**PROBLEM TO WORK ON:** Output exactly the first line of the listing and each line after it, through the line that contains "Al 3.887 3.715 9.235"; add nothing else.

**SUPPLIED DATA:**
Relaxed structures: Co3Al

Films of Co3Al with (11-20) faces were cut to different thicknesses. Each has the bulk's composition, and bare surfaces. The in-plane lattice was held at the bulk's, and all atoms relaxed.

Co3Al (P-6m2), spin-polarized, relaxed in PBEsol (VASP):
{"group": "P-6m2", "cell": {"a": 2.566, "c": 7.774}, "sites": [["Al", "1f", "2/3", "1/3", 0.5], ["Co", "1c", "1/3", "2/3", 0], ["Co", "2g", 0, 0, 0.2451]]}

The (11-20) surface of Co3Al (P-6m2), 3.8 Å film, spin-polarized, relaxed in PBEsol (VASP):
12
Lattice="7.7742 0 0 0 4.4452 0 0 0 15.5658" pbc="T T F"
Al 3.887 3.715 6.331
Co 0 0.772 6.635
Co 1.888 2.206 6.644
Co 5.886 2.206 6.644
Al 3.887 1.451 7.783
Co 0 3.022 7.783
Co 1.949 4.423 7.783
Co 5.825 4.423 7.783
Co 0 0.772 8.931
Co 1.888 2.206 8.921
Co 5.886 2.206 8.921
Al 3.887 3.715 9.235

The (11-20) surface of Co3Al (P-6m2), 5.1 Å film, spin-polarized, relaxed in PBEsol (VASP):
16
Lattice="7.7742 0 0 0 4.4452 0 0 0 16.8486" pbc="T T F"
Al 3.887 3.678 6.273
Co 0 0.832 6.728
Co 1.882 2.227 6.735
Co 5.892 2.227 6.735
Al 3.887 1.43 7.705
Co 1.966 4.405 7.703
Co 5.808 4.405 7.703
Co 0 3.022 7.802
Co 0 0.799 9.047
Co 1.966 2.183 9.146
Co 5.808 2.183 9.146
Al 3.887 3.653 9.143
Co 1.882 0.005 10.114
Co 5.892 0.005 10.114
Co 0 3.054 10.12
Al 3.887 1.455 10.576

The (11-20) surface of Co3Al (P-6m2), 6.4 Å film, spin-polarized, relaxed in PBEsol (VASP):
20
Lattice="7.7742 0 0 0 4.4452 0 0 0 18.1315" pbc="T T F"
Al 3.887 3.689 6.219
Co 0 0.773 6.7
Co 1.849 2.254 6.687
Co 5.926 2.254 6.687
Al 3.887 1.453 7.626
Co 1.935 4.425 7.746
Co 5.839 4.425 7.746
Co 0 3 7.846
Co 0 0.747 9.066
Co 1.953 2.181 9.066
Co 5.822 2.181 9.066
Al 3.887 3.687 9.066
Co 0 3 10.285
Co 1.935 4.425 10.385
Co 5.839 4.425 10.385
Al 3.887 1.453 10.506
Co 0 0.773 11.431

**COMPLETED TASK:**
Relaxed structures: Co3Al

Films of Co3Al with (11-20) faces were cut to different thicknesses. Each has the bulk's composition, and bare surfaces. The in-plane lattice was held at the bulk's, and all atoms relaxed.

Co3Al (P-6m2), spin-polarized, relaxed in PBEsol (VASP):
{"group": "P-6m2", "cell": {"a": 2.566, "c": 7.774}, "sites": [["Al", "1f", "2/3", "1/3", 0.5], ["Co", "1c", "1/3", "2/3", 0], ["Co", "2g", 0, 0, 0.2451]]}

The (11-20) surface of Co3Al (P-6m2), 3.8 Å film, spin-polarized, relaxed in PBEsol (VASP):
12
Lattice="7.7742 0 0 0 4.4452 0 0 0 15.5658" pbc="T T F"
Al 3.887 3.715 6.331
Co 0 0.772 6.635
Co 1.888 2.206 6.644
Co 5.886 2.206 6.644
Al 3.887 1.451 7.783
Co 0 3.022 7.783
Co 1.949 4.423 7.783
Co 5.825 4.423 7.783
Co 0 0.772 8.931
Co 1.888 2.206 8.921
Co 5.886 2.206 8.921
Al 3.887 3.715 9.235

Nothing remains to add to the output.